Next, I straightened one edge of each of the walnut and hard maple boards on my jointer and then moved to the planer to true up the stock. Knowing that I would have to eventually have widths of each species at a total of 11 inches wide, I knew I would have to edge glue the walnut boards to obtain those widths. So, I calculated how much I would need to make enough panels for all four units. The hard maple board was already 12 inches wide, so I wouldn't need to glue up panels for the maple, I would only need to cut them to the rough overall lengths needed.
After edge jointing and planing the boards, I cut all the needed pieces to about one inch longer than I would need before laminating the walnut tops and bottoms to the center hard maple blanks. The photos below shows a couple of views of some of the the walnut boards prior to the glue up of the panels.
After the laminated panels were dry and out of the clamps, I cut them all down to the required overall lengths and widths of 11 inches wide by 19 inches long. At this point and as discussed in the article, I had to make and outside template and an inside template out of 1/2" thick plywood. These would be used to drill out the cavities of the trays and to use as band saw and router guides to shape the trays. A picture of these two templates can be seen in the photo on the right.
The next step was to trace
the outline of the templates onto the laminated blanks and take them to
the drill press to rough out the cavities. The templates were fixed
to the blanks with two screws on opposite corners during the transfer of
the patterns to the blanks. I used a 1 1/2" forstner bit to rough
out the cavities to about two inches deep. You can see in the photos
below, some of the steps in that process. Boy was this a chore!
I had nice big blisters on my right hand from clamping the blanks on the
drill press table, unclamping them, moving the dad gummed blanks a little
bit and then clamping them in place at the next position. I must
have had to do this at least 150 to 175 times on each blank. You
do the math! This was the worst task in the whole project but the
end result was well worth the time and pain spent doing it.

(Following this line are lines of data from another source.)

According to r²SCAN+rVV10, RuIrSe₄ in Pnma, No. 62 has a calculated electronic band gap of 0.28 eV.

At the r²SCAN+U level, Fe2Ti8O19 in C2/m shows a calculated electronic band gap of 2.08 eV.

According to r²SCAN+U, Mg₂FeOsO₆ in R3, No. 146 has a calculated electronic band gap of 1.23 eV.

At the DFT-HSE06 level, Be₂PN₃ in Cmc2₁, No. 36 shows a calculated electronic band gap of 6.34 eV.

According to r²SCAN+U, BaV10O17 in C2/c has a calculated electronic band gap of 0.84 eV.

At the r²SCAN+rVV10 level, ZrOSe in Pnma shows a calculated electronic band gap of 1.81 eV.

According to DFT-HSE06, V₂CrTcNiAlB₄ in Pmm2, No. 25 has a calculated electronic band gap of 0.00 eV.

At the r²SCAN+rVV10 level, PtSiSb₂ in Pca2₁, No. 29 (remark: without spin-orbit coupling) shows a calculated electronic band gap of 0.00 eV.

According to DFT-r2SCAN, Be₃Al₆GeSi₂N₁₂ in Pc, No. 7 has a calculated electronic band gap of 5.12 eV.

According to DFT-r2SCAN, Li3ScP2 in Ia-3 (no spin) has a calculated electronic band gap of 1.70 eV.

At the DFT-r2SCAN level, BaTaAg in P-3m1, No. 164 shows a calculated electronic band gap of 0.00 eV.

According to r²SCAN+rVV10, NdAlBi₂ in Cmcm, No. 63 (remark: 4f levels left out) has a calculated electronic band gap of 0.00 eV.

After getting all four of the blanks roughed out, I mounted the inner template back on the blanks one at at a time using the same two locating screws. I then used a home made sub base to mount on my router and using an extended collet, I routed out the cavities a little bit at a time using a bowl bottoming router bit. When this was completed on each of the blanks, I took them to the band saw to cut out the shape of the outer profile of each tray. I cut to the outside of the pattern line so that later I could finish smoothing out the shape with my Porter Cable belt sander. You can see the band saw operation halfway completed in the photo below (sorry, I have no pictures of the routing operation).
Want to see what the results
were? Check out the photos below...... I think Santa done good!
Of the four finished trays one was for my wife (no picture of her but the
tray with the cups inserted above is her tray), one for my oldest daughter
(Dawn), my youngest daughter (Carmen), and my daughter-in-law (Debbie).
I'm happy, they're happy and Ol' Dave is, too!